My feelings are so hurt right now, I need cheering up.

Friends are real pains in the asses, you know that? I mean I love my friends and all, more than anything else in the whole wide world, but they are so bitchy.

For the past year and a half of my life, I've been struggling with self esteem problems, trust problems and depression problems. However, this past summer has been a turing point for me. I've over come my depression problems, and my self steem has shot striaght up for me. I started to love myself just recently. I used to hate myself and everything about me. And all I used to care about was making other people happy and totally forgot about my happiness. That's all changed in the past three months. It sounds selfish, but my happiness matters the most to me. My friends STILL matter to me, but I need to take care of myself too. You know?

Well, this is what hurt my feelings.

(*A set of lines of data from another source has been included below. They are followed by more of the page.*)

Relaxed surfaces of La2ZrN3 (P-3m1)

Miller indices refer to the conventional cell with roughly a = 3.6 Å, c = 8.8 Å. A slab's termination, or an adsorbate's site, needn't be the most stable one. Unless it was free, the lattice is the bulk crystal's, which may come from another functional.

A (0001) slab (8 La, 12 N and 4 Zr atoms), relaxed in r2SCAN with the first 12 atoms held:
24
Lattice="3.4894 0 0 0 6.0439 0 0 0 33.6618" pbc="T T F"
N 0 2.015 12.702
N 1.745 5.037 12.702
Zr 0 0 13.889
Zr 1.745 3.022 13.889
N 1.745 1.007 15.076
N 0 4.029 15.076
La 0 2.015 16.831
La 1.745 5.037 16.831
N 0 0 18.394
N 1.745 3.022 18.394
La 1.745 1.007 19.958
La 0 4.029 19.958
La 1.745 4.605 8.056
N 0 5.67 9.213
N 1.745 3.113 9.69
La 1.745 1.014 10.693
La 0 4.021 11.097
N 0 1.935 21.703
N 1.745 5.093 21.826
Zr 1.745 3.071 22.817
Zr 0 5.993 22.955
N 0 3.885 23.979
N 1.745 1.212 24.229
La 0 2.212 25.509

A (10-12) slab (10 La, 15 N and 5 Zr atoms), relaxed in r2SCAN:
30
Lattice="3.4894 0 0 0 10.8501 0 0 0 26.0294" pbc="T T F"
La 1.745 2.014 7.878
N 0 3.863 8
La 1.745 5.735 7.972
N 0 10.614 8.091
N 0 7.592 8.292
Zr 1.745 9.185 8.335
N 1.745 2.086 10.246
N 1.745 9.057 10.396
La 0 0.284 10.516
La 0 3.944 10.507
N 1.745 5.937 10.573
Zr 0 7.424 10.572
N 0 7.336 12.835
N 0 0.375 13.015
La 1.745 2.269 13.04
Zr 1.745 5.8 13.015
La 1.745 9.332 12.989
N 0 4.264 13.194
La 0 0.466 15.513
Zr 0 4.176 15.458
N 1.745 5.664 15.457
La 0 7.656 15.523
N 1.745 2.544 15.634
N 1.745 9.515 15.783
Zr 1.745 2.416 17.694
N 0 4.008 17.737
N 0 0.987 17.939
N 0 7.737 18.03
La 1.745 5.865 18.058
La 1.745 9.586 18.151

A (10-11) slab (20 La, 30 N and 10 Zr atoms), relaxed in r2SCAN:
60
Lattice="6.9788 0 0 1.7447 9.5041 0 0 0 29.9655" pbc="T T F"
La 1.721 5.773 8.336
Zr 1.725 9.092 8.313
La 5.229 6.463 8.615
N 3.202 7.801 8.687
N 7.204 7.826 8.699
N 3.483 4.387 9.181
N 6.905 4.539 9.21
La 5.288 2.765 9.451
La 1.859 2.434 9.613
N 6.986 0.459 10.14
N 3.455 0.497 10.416
Zr 6.82 8.593 10.814
Zr 3.521 8.514 10.852
N 5.216 7.086 11.093
N 1.794 7.039 11.454
La 3.483 5.137 11.56
La 7.004 5.165 11.572
N 1.744 3.255 11.843
N 5.262 3.301 11.844
La 6.961 1.547 12.521
La 3.501 1.553 12.603
N 3.479 9.041 13.036
N 6.952 9.051 13.011
Zr 1.764 7.584 13.535
Zr 5.218 7.579 13.68
N 3.509 6.131 14.1
N 6.969 6.139 14.135
La 1.749 4.154 14.511
La 5.234 4.162 14.506
N 6.978 2.33 14.928
N 3.49 2.37 15.038
La 1.74 0.545 15.455
La 5.234 0.538 15.459
N 5.244 8.065 15.831
N 1.726 8.073 15.865
Zr 6.995 6.625 16.286
Zr 3.471 6.62 16.431
N 1.755 5.163 16.93
N 5.261 5.153 16.954
La 6.967 3.147 17.362
La 3.507 3.153 17.444
N 1.745 1.445 18.123
N 5.206 1.399 18.121
La 5.209 9.039 18.393
La 1.751 9.067 18.405
N 3.441 7.165 18.511
N 6.997 7.118 18.873
Zr 1.713 5.69 19.113
Zr 5.393 5.611 19.151
N 7.013 4.202 19.55
N 3.482 4.241 19.826
La 1.631 2.266 20.353
La 5.18 1.935 20.515
N 3.563 0.161 20.756
N 6.985 0.312 20.785
N 2.032 6.403 21.278
N 5.009 6.378 21.267
La 6.984 7.741 21.35
La 3.513 8.431 21.63
Zr 3.509 5.112 21.653
Relaxed structures: Fe3Al2Si

In Fe3Al2Si, every Si atom was replaced by Ge, Sn or Pb. Each began in the structure of Fe3Al2Si, and the atoms and the lattice relaxed within its symmetry.

Fe3Al2Si (P-3m1), spin-polarized, relaxed in WC (GPAW):
{"group": "P-3m1", "cell": {"a": 3.972, "c": 4.88}, "sites": [["Al", "2d", "1/3", "2/3", 0.8419], ["Fe", "1a", 0, 0, 0], ["Fe", "2d", "1/3", "2/3", 0.3455], ["Si", "1b", 0, 0, 0.5]]}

One of my friends left this in my truthbox on mysapce:
"dear mallory,
i love you and all,

but honestly, you've changed soooo much from last year and i don't know if i like it... i'm glad you have a higher self esteem now and all, but i liked you sooo much more last year. last year i felt as though i could talk to you about well, anything, and this year it just seems as though you care more about yourself and it sucks because i see you as one of my best friends. i just wish you would be the mali from last year, the one that made everyone happy :["

That hurt my feelings so much and sent me spiraling down the same path I was going down a year ago. It hurt me so much, like I'm ready to cry right about now. I finally love myself and then I get this. =/ It hurts.